Up until now, about all you could do with obnoxious and/or hormonal adolescent is threaten to send them to juvie boot camp, a boarding school run by some strict religious sect, military school or Grampa’s farm (and we all know that old geezer won’t take no sass and no nonsense.) Ahhh, but now, the gloves are off and it’s no hold barred for Nebraskan parents whose state motto is “Possibilities…endless.”
Did your kid go to the mall to get jeans but instead came home with a stud in the tongue, a ring in the nose, an eyebrow piercing and a new BFF who’s Goth? Is your daughter dating a guy twice her age with serpent tats and a Harley you can hear in the next county? Is your son wearing tees emblazoned with swastikas and hiding his copy of Mein Kampf under the mattress instead of issues of Penthouse? Are you at your wits’ end that your (formerly) adorable little Amber is screaming, ”I hate you I hate you I hate you I wish you were dead!” as she slams her bedroom door in your face? Is it trying that once-trustworthy Trevor is tanking up on your Tanqueray and taking his girlfriends up to the king-size waterbed in your bedroom when you’re out? Did somebody under the age of 19 just get the 3rd speeding ticket and drive your insurance cost through the roof (as well as eating you out of house and home when he’s not getting in trouble with the cops)? Does your house reek of weed even though the kids tell you it’s your latest Glade Plug-In air freshener?

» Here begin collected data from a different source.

O 4.53 5.709 14.21
O 8.871 3.627 14.295
C 8.182 0.196 14.475
C 3.31 5.559 14.641
C 8.972 4.693 14.707
O 2.685 6.771 14.746
O 9.253 0.204 14.93
O 2.741 4.512 14.873
O 2.035 9.376 14.973
O 9.065 5.78 15.13
C 4.006 0.907 15.357
O 4.687 8.671 15.59
O 3.842 0.84 16.509
Hf 2.302 7.992 16.469
O 7.639 8.73 16.491
O 0.526 3.791 16.58
O 0.372 7.583 16.597
O 7.475 2.026 16.701
Hf 8.9 7.353 16.836
C 1.596 3.987 16.979
Hf 5.759 8.05 17.11
O 7.148 6.252 17.205
O 3.931 6.829 17.201
O 2.63 4.154 17.488
C 8.101 1.767 17.627
O 2.548 9.144 18.182
O 5.443 9.535 18.415
O 8.777 1.506 18.555
O 2.151 1.423 18.725
Hf 3.831 0.321 18.814
O 5.192 1.778 18.804
O 8.865 7.296 18.828
Sc 3.975 5.841 18.909
O 1.909 6.581 18.969
O 5.57 7.166 19.101
Hf 7.256 5.841 19.194
O 8.38 4.259 19.387
O 5.615 4.634 19.432
Hf 2.064 8.412 20.064
O 0.391 3.924 20.166
O 3.099 4.122 20.156
O 0.305 9.315 20.162
Hf 1.845 2.402 20.331
Hf 5.279 2.895 20.349
Hf 5.732 8.653 20.425
O 3.789 9.524 20.447
O 7.464 9.549 20.415
Hf 9.003 2.799 20.492
Hf 9.106 8.408 20.5
Hf 1.578 5.46 20.558
O 3.676 1.651 20.945
O 7.132 2.125 20.91
O 3.38 6.803 20.91
O 0.07 1.575 20.965
O 0.167 6.846 21.015
O 7.259 6.968 20.953
O 1.89 2.962 22.581
O 5.393 2.966 22.578
O 8.884 2.969 22.582
O 1.906 8.212 22.574
O 5.4 8.215 22.574
O 8.892 8.216 22.58
O 1.895 0.436 22.77
O 5.399 0.44 22.768
O 8.897 0.439 22.772
O 1.899 5.684 22.773
O 5.399 5.687 22.776
O 8.898 5.69 22.783
Hf 0.146 1.552 23.063
Hf 3.647 1.554 23.058
Hf 7.147 1.558 23.061
Hf 0.151 6.8 23.063
Hf 3.65 6.803 23.06
Hf 7.147 6.806 23.066
Hf 1.896 4.216 24.166
Hf 5.395 4.216 24.166
Hf 8.894 4.217 24.17
Hf 1.901 9.465 24.158
Hf 5.399 9.468 24.158
Hf 8.898 9.469 24.163
O 0.14 2.92 24.536
O 3.645 2.923 24.533
O 7.139 2.924 24.538
O 0.155 8.171 24.53
O 3.654 8.173 24.531
O 7.144 8.175 24.538
O 0.148 0.112 24.589
O 3.648 0.116 24.583
O 7.15 0.118 24.586
O 0.15 5.362 24.596
O 3.644 5.366 24.591
O 7.145 5.367 24.595

A slab (C6Hf24O111Sc2Si24), relaxed in r2SCAN:
167
Lattice="10.5 0 0 0 10.5 0 0 0 30" pbc="T T F"
O 8.038 7.598 5.266
O 9.515 9.741 5.289
O 1.297 8.131 5.352
O 1.598 0.231 5.516
O 1.614 5.299 5.469
O 8.597 4.931 5.652
O 6.602 9.758 5.745
O 2.584 2.646 5.766
Si 0.568 9.525 5.849
Si 8.099 9.102 5.896
O 4.185 0.449 6.227
Si 8.619 6.443 6.23
Si 1.216 6.733 6.192
Si 2.69 1.112 6.349
O 0.085 3.268 6.264
Si 1.607 3.85 6.274
O 10.165 6.702 6.632
Si 9.147 3.828 6.728
O 7.977 2.748 6.893
Si 5.559 10.349 6.885
O 2.138 6.81 7.528
O 8.351 9.051 7.508
O 0.426 9.484 7.476
O 6.371 1.012 7.632
O 7.773 6.522 7.603
O 2.039 4.202 7.792
O 2.243 1.185 7.918
O 9.152 0.88 8.093
Si 7.746 1.691 8.089
O 5.19 9.317 8.117
O 9.245 4.48 8.236
Si 9.56 9.828 8.263
Si 2.451 5.575 8.54
Si 8.066 5.465 8.783
O 4.051 5.562 8.786
O 6.657 4.666 8.863
Si 2.606 1.119 9.479
O 4.141 0.664 9.65
Si 5.301 5.032 9.646
O 7.513 2.053 9.659
Si 4.976 9.771 9.679
O 9.688 9.445 9.803
O 1.534 5.681 9.866
O 8.534 6.173 10.137
O 2.357 2.525 10.251
O 1.766 10.497 10.304
O 6.335 10.255 10.437
O 4.894 3.703 10.454
O 4.232 8.576 10.495
O 5.712 6.19 10.692
Si 7.119 1.108 10.929
Si 9.371 9.663 11.373
Si 1.373 5.745 11.476
O 8.456 0.48 11.619
Si 8.819 6.696 11.638
O 8.678 8.287 11.817
Si 2.339 2.771 11.867
O 2.499 6.854 11.897
Si 3.638 8.035 11.931
Si 1.679 10.383 11.932
O 6.317 2.075 11.969
Si 5.208 3.268 11.986
O 10.353 6.175 11.951
O 1.651 4.242 12.094
O 0.227 9.764 12.247
Si 5.943 6.148 12.296
O 1.662 1.42 12.511
O 2.857 9.383 12.505
O 3.804 2.73 12.551
O 7.558 6.229 12.582
O 5.577 4.634 12.809
O 4.913 7.361 12.767
O 9.053 3.334 13.38
C 9.752 3.948 14.052
O 10.466 4.608 14.697
O 9.338 8.096 14.886
C 8.19 8.099 15.078
O 5.791 2.383 15.178
O 7.036 8.102 15.223
C 6.358 3.335 15.539
O 1.889 9.092 15.84
O 6.904 4.308 15.871
C 0.994 9.812 15.937
O 0.099 0.052 16.008
O 4.285 7.533 16.446
O 9.593 2.648 16.581
O 1.847 3.58 16.938
C 4.711 8.517 16.856
O 9.207 5.985 16.952
Hf 0.028 4.215 17.127
O 5.102 9.555 17.247
O 8.297 9.797 17.526
Hf 9.192 1.073 17.771
O 0.684 6.406 17.795
C 9.894 6.63 17.808
O 7.396 1.843 17.978
O 0.98 1.329 18.542
Hf 2.557 2.584 18.52
O 9.348 7.353 18.71
O 4.351 1.691 18.794
O 6.221 7.601 18.762
Hf 6.943 9.424 18.876
O 10.386 4.253 19.148
O 7.709 4.346 19.276
O 2.628 4.367 19.426
O 5.232 4.386 19.358
Hf 6.427 2.658 19.463
O 9.345 0.809 19.728
Sc 1.319 5.846 19.783
Hf 6.57 5.967 19.818
O 6.276 0.515 20.078
O 1.09 7.847 20.149
O 2.43 10.091 20.42
O 8.007 9.055 20.485
Hf 0.786 0.907 20.563
O 2.516 2.107 20.609
Hf 4.144 0.78 20.685
Hf 9.122 4.189 20.77
Hf 9.61 7.801 20.774
Hf 3.967 4.438 20.923
O 7.783 2.567 21.003
O 8.18 6.194 20.954
O 2.961 6.318 20.954
Sc 8.083 0.593 21.296
Hf 2.744 8.247 21.322
O 5.01 2.602 21.354
O 10.41 2.581 21.417
O 0.013 5.877 21.353
O 5.352 5.882 21.396
O 4.569 9.389 21.417
O 10.344 9.665 21.463
O 1.45 0.799 23.008
O 6.701 0.799 23.012
O 1.448 4.299 23.01
O 6.7 4.298 23.014
O 1.45 7.799 23.007
O 6.702 7.798 23.013
O 4.172 0.799 23.205
O 9.422 0.799 23.201
O 4.17 4.297 23.204
O 9.42 4.299 23.205
O 4.174 7.798 23.204
O 9.421 7.799 23.204
Hf 5.288 2.549 23.497
Hf 0.036 2.55 23.491
Hf 5.287 6.047 23.495
Hf 0.036 6.05 23.491
Hf 0.037 9.549 23.489
Hf 5.288 9.548 23.494
Hf 2.7 0.797 24.594
Hf 7.953 0.797 24.595
Hf 2.699 4.296 24.595
Hf 7.95 4.298 24.598
Hf 2.701 7.797 24.591
Hf 7.951 7.798 24.597
O 3.847 2.548 25.021
O 9.098 2.547 25.018
O 1.405 2.55 24.966
O 6.657 2.55 24.972
O 3.845 6.046 25.017
O 6.655 6.05 24.971
O 9.098 6.049 25.019
O 1.404 6.053 24.965
O 3.847 9.547 25.017
O 9.099 9.549 25.017
O 1.406 9.552 24.964
O 6.656 9.551 24.97

A slab (C6Hf24O111Sc2Si24), relaxed in r2SCAN:
167
Lattice="10.5 0 0 0 10.5 0 0 0 30" pbc="T T F"
O 3.55 8.438 5.237
O 6.117 7.909 5.298
O 0.806 8.001 5.431
O 8.722 7.001 5.469
O 2.307 5.9 5.678
O 5.354 0.035 5.896
O 6.654 5.325 5.939
Si 2.321 7.546 5.859
Si 4.986 8.916 5.923
Si 7.18 6.887 6.029
O 6.625 2.439 6.3
Si 10.06 7.42 6.335
Si 6.469 0.862 6.821
O 7.717 10.283 6.764
O 0.992 3.598 6.872
Si 6.401 3.985 6.882
Si 1.484 5.181 6.926
O 0.138 6.085 7.096
O 9.618 8.591 7.387
O 4.889 4.062 7.451
O 7.299 7.582 7.514
O 2.421 7.739 7.474
O 4.834 8.659 7.53
Si 8.091 9.01 7.752
O 7.447 4.266 8.081
Si 1.266 2.675 8.207
O 2.571 5.163 8.152
O 0.709 1.144 8.319
Si 3.432 8.661 8.324
O 2.777 10.134 8.316
O 6.251 1.048 8.445
O 2.889 2.609 8.398
Si 3.678 4.028 8.518
Si 1.496 0.025 9.218
O 7.731 9.529 9.25
O 0.603 3.443 9.472
Si 7.45 4.93 9.532
O 0.671 9.184 9.651
Si 6.784 0.259 9.777
O 8.825 5.722 9.816
O 3.662 8.17 9.812
O 6.153 5.862 9.927
O 4.168 4.241 10.035
O 5.409 10.367 10.534
O 2.011 0.643 10.638
O 7.421 3.69 10.583
O 7.64 1.021 10.937
Si 4.965 5.325 10.94
Si 0.62 3.359 11.08
Si 0.465 8.593 11.176
Si 9.437 5.842 11.324
O 9.949 7.361 11.375
Si 3.455 7.914 11.388
O 10.181 2.112 11.568
O 0.159 4.808 11.599
O 3.968 6.407 11.572
O 2.107 3.023 11.687
O 1.899 8.113 11.748
Si 2.386 1.451 11.991
O 10.338 9.838 11.96
Si 7.197 4.121 12.138
Si 4.963 10.385 12.097
O 5.673 4.655 12.238
O 4.336 8.917 12.311
O 3.878 1.066 12.408
O 8.265 5.349 12.383
Si 10.281 0.805 12.577
Si 7.502 1.217 12.564
O 6.257 0.266 13.004
O 7.306 2.774 13.003
O 1.302 1.067 13.215
O 8.865 0.82 13.348
O 2.591 5.634 14.11
O 8.971 7.924 14.162
C 7.865 7.672 14.353
C 2.388 4.567 14.486
O 6.748 7.409 14.463
O 2.816 9.397 14.604
O 2.214 3.443 14.771
C 3.205 8.758 15.496
O 0.089 0.005 15.596
Sc 1.367 1.458 15.64
O 9.837 2.73 15.648
C 8.917 2.096 15.993
O 4.978 4.775 15.983
O 0.844 7.258 16.007
C 6.122 4.639 16.112
O 7.276 4.456 16.163
O 7.98 1.474 16.266
O 3.599 8.093 16.366
O 2.756 0.894 16.657
O 1.594 5.282 16.848
C 1.12 6.449 16.95
O 8.579 8.222 16.916
Hf 10.306 9.089 16.901
O 0.935 6.951 18.164
O 1.336 9.577 18.304
O 1.381 2.702 18.352
O 6.528 6.119 18.42
O 9.441 10.239 18.384
O 6.63 2.73 18.532
O 3.901 2.771 18.492
O 9.113 2.794 18.568
O 3.532 6.265 18.633
O 6.821 9.779 18.578
Hf 2.689 1.03 18.718
Hf 2.668 4.386 18.748
O 9.027 6.099 18.653
Hf 7.696 7.784 18.705
O 3.887 9.73 18.664
Hf 7.807 1.042 18.954
Hf 7.746 4.468 19.001
Hf 2.689 8.083 19.007
Hf 0.018 2.776 19.974
O 1.086 4.662 19.957
Hf 5.223 2.745 20.09
Sc 5.169 6.218 20.084
Hf 10.387 6.329 20.093
Hf 5.341 9.724 20.093
Hf 0.024 9.814 20.083
O 1.167 0.981 20.163
O 6.313 7.94 20.229
O 9.079 8.101 20.331
O 6.403 1.015 20.403
O 6.361 4.476 20.407
O 1.153 8.018 20.366
O 9.12 1.018 20.541
O 3.864 1.068 20.48
O 3.779 4.401 20.48
O 9.122 4.478 20.567
O 3.855 8.052 20.593
O 4.989 2.774 22.195
O 10.238 2.771 22.194
O 4.99 6.263 22.194
O 10.238 6.268 22.193
O 4.992 9.764 22.189
O 10.245 9.766 22.193
O 2.459 2.767 22.384
O 7.71 2.768 22.388
O 2.46 6.266 22.385
O 7.711 6.266 22.39
O 2.465 9.767 22.392
O 7.715 9.765 22.382
Hf 3.576 1.018 22.674
Hf 8.828 1.018 22.67
Hf 3.579 4.517 22.676
Hf 8.828 4.517 22.676
Hf 3.579 8.015 22.672
Hf 8.831 8.016 22.675
Hf 0.99 2.767 23.778
Hf 6.241 2.767 23.78
Hf 0.993 6.266 23.779
Hf 6.242 6.265 23.781
Hf 0.992 9.766 23.781
Hf 6.244 9.764 23.773
O 4.945 1.019 24.145
O 10.193 1.02 24.146
O 4.948 8.017 24.144
O 2.135 1.018 24.203
O 7.386 1.014 24.195
O 2.14 4.514 24.202
O 4.946 4.524 24.154
O 7.39 4.513 24.205
O 10.197 4.524 24.151
O 2.141 8.014 24.201
O 7.391 8.018 24.202
O 10.199 8.019 24.151

A slab (C6Hf24O111Sc2Si24), relaxed in r2SCAN:
167
Lattice="10.5 0 0 0 10.5 0 0 0 30" pbc="T T F"
O 10.174 3.996 5.24
O 0.719 6.55 5.308
O 10.313 9.225 5.401
O 7.575 3.194 5.542
O 9.475 1.37 5.631
O 2.319 4.42 5.619
O 6.128 1.006 5.718
Si 9.132 2.937 5.949
O 4.923 3.544 5.893
Si 0.816 5 5.872
Si 0.765 8.012 6.012
O 2.261 8.677 6.072
Si 6.217 2.586 6.219
O 4.152 6.164 6.161
Si 10.264 0.127 6.285
O 5.412 8.695 6.295
Si 3.755 4.588 6.391
O 3.888 0.28 6.471
O 1.303 0.606 6.501
Si 5.433 10.312 6.612
Si 2.505 10.096 6.874
Si 4.936 7.294 7.037
O 0.504 5.069 7.47
O 6.242 6.45 7.484
O 9.269 3.171 7.553
O 0.287 7.834 7.556
O 9.679 10.195 7.748
O 6.409 2.52 7.845
O 8.171 8.088 7.906
O 3.454 4.271 7.955
O 6.099 10.469 8.095
Si 9.75 4.507 8.338
O 4.032 7.667 8.341
Si 9.619 8.668 8.306
O 8.523 5.543 8.464
Si 7.463 6.754 8.477
O 2.544 9.824 8.466
Si 6.594 1.3 8.906
Si 3.329 8.71 9.351
O 8.105 1.256 9.508
Si 2.989 4.029 9.466
O 1.804 2.914 9.721
O 10.108 4.287 9.866
O 9.923 8.589 9.866
O 7.062 6.929 10.048
O 5.654 1.351 10.215
O 4.303 3.594 10.287
O 2.462 5.346 10.279
O 2.244 8.056 10.339
O 4.514 9.262 10.308
Si 0.528 3.273 10.701
Si 8.682 1.29 11.035
O 10.088 2.055 11.113
Si 9.718 8.931 11.426
Si 7.255 7.153 11.642
O 9.013 10.341 11.593
Si 5.925 1.315 11.816
Si 4.632 3.791 11.849
O 6.007 4.68 11.805
Si 2.156 5.198 11.891
Si 2.017 8.12 11.944
Si 4.823 9.042 11.889
O 7.473 1.801 12.005
O 1.012 4.061 12.029
O 8.623 7.909 11.991
O 5.871 7.828 12.145
O 0.634 8.919 12.206
O 5.565 10.37 12.422
O 4.929 2.369 12.52
O 1.755 6.619 12.492
O 3.488 4.615 12.619
O 3.38 8.739 12.596
O 7.569 5.894 12.68
C 6.699 4.936 12.93
O 2.064 1.377 13.448
O 6.54 4.39 13.985
C 2.773 1.81 14.258
O 8.83 2.427 14.94
C 7.913 1.718 15.003
O 3.492 2.258 15.044
O 7.005 0.991 15.062
O 2.503 6.839 15.399
C 1.298 6.57 15.743
O 0.875 5.366 15.756
O 0.574 7.572 16.15
O 2.449 9.95 16.095
O 5.573 5.664 16.536
O 1.002 2.446 16.713
C 5.488 4.519 16.746
O 5.403 3.393 16.986
Hf 2.829 8.218 16.991
Hf 1.465 0.588 17.342
O 10.361 10.003 17.423
Hf 0.869 4.239 17.491
O 4.683 8.35 17.652
O 9.363 3.591 17.847
Hf 9.813 8.11 17.867
O 2.823 4.142 18.08
O 9.852 6.051 18.081
O 4.341 1.012 18.244
O 2.146 6.678 18.237
O 7.781 2.113 18.287
O 7.864 8.22 18.395
C 8.962 2.564 18.46
Sc 5.946 6.95 18.519
O 2.411 9.455 18.624
Hf 3.898 2.74 19.049
O 2.037 1.765 19.051
O 7.254 5.466 19.133
Hf 4.534 9.832 19.269
O 9.651 1.998 19.41
O 4.676 5.497 19.532
O 0.638 4.433 19.747
O 10.481 8.238 19.666
O 6.332 0.077 19.824
Hf 9.167 5.436 19.814
Hf 2.623 5.591 19.832
O 5.689 2.883 20.136
O 5.737 8.115 20.069
Hf 7.402 1.704 20.322
Hf 7.576 8.87 20.34
Hf 1.589 9.098 20.483
Hf 1.011 2.211 20.602
Sc 6.197 4.75 20.651
O 0.699 0.303 20.809
O 2.971 3.507 20.786
O 8.269 3.716 20.837
O 8.49 0.088 20.946
O 8.505 7.038 20.904
O 2.817 7.276 20.857
O 3.428 10.313 20.853
O 1.911 1.867 22.509
O 7.162 1.87 22.513
O 1.902 5.353 22.512
O 7.152 5.354 22.513
O 1.909 8.857 22.51
O 7.161 8.857 22.511
O 4.436 1.863 22.706
O 9.685 1.859 22.703
O 4.428 5.362 22.712
O 9.679 5.356 22.708
O 4.432 8.858 22.707
O 9.686 8.854 22.7
Hf 3.321 0.112 22.995
Hf 8.572 0.106 22.993
Hf 3.315 3.61 22.998
Hf 8.562 3.606 22.999
Hf 3.315 7.109 22.999
Hf 8.567 7.105 22.996
Hf 0.653 1.858 24.091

No more need to raise your voices or make idle threats…if you live in Nebraska, that is. If you don’t and you have kids from 9-19, you might want to consider moving there. It might have seemed like a bright idea twelve years ago to have three kids spaced out a year apart. Now, well, you just might be seeing that from a little differently POV. No more need to go through a rough patch with your teens or wait for one of those awful “phases” to end.
The half-witted legislators who bungled this half-baked bill are leaving it up to the courts to sort out, of course. And we all know how fast the hand of jurisprudence moves, don’t we? In the meantime, “foundling” and “orphan” may take on a whole new meaning in the Midwest.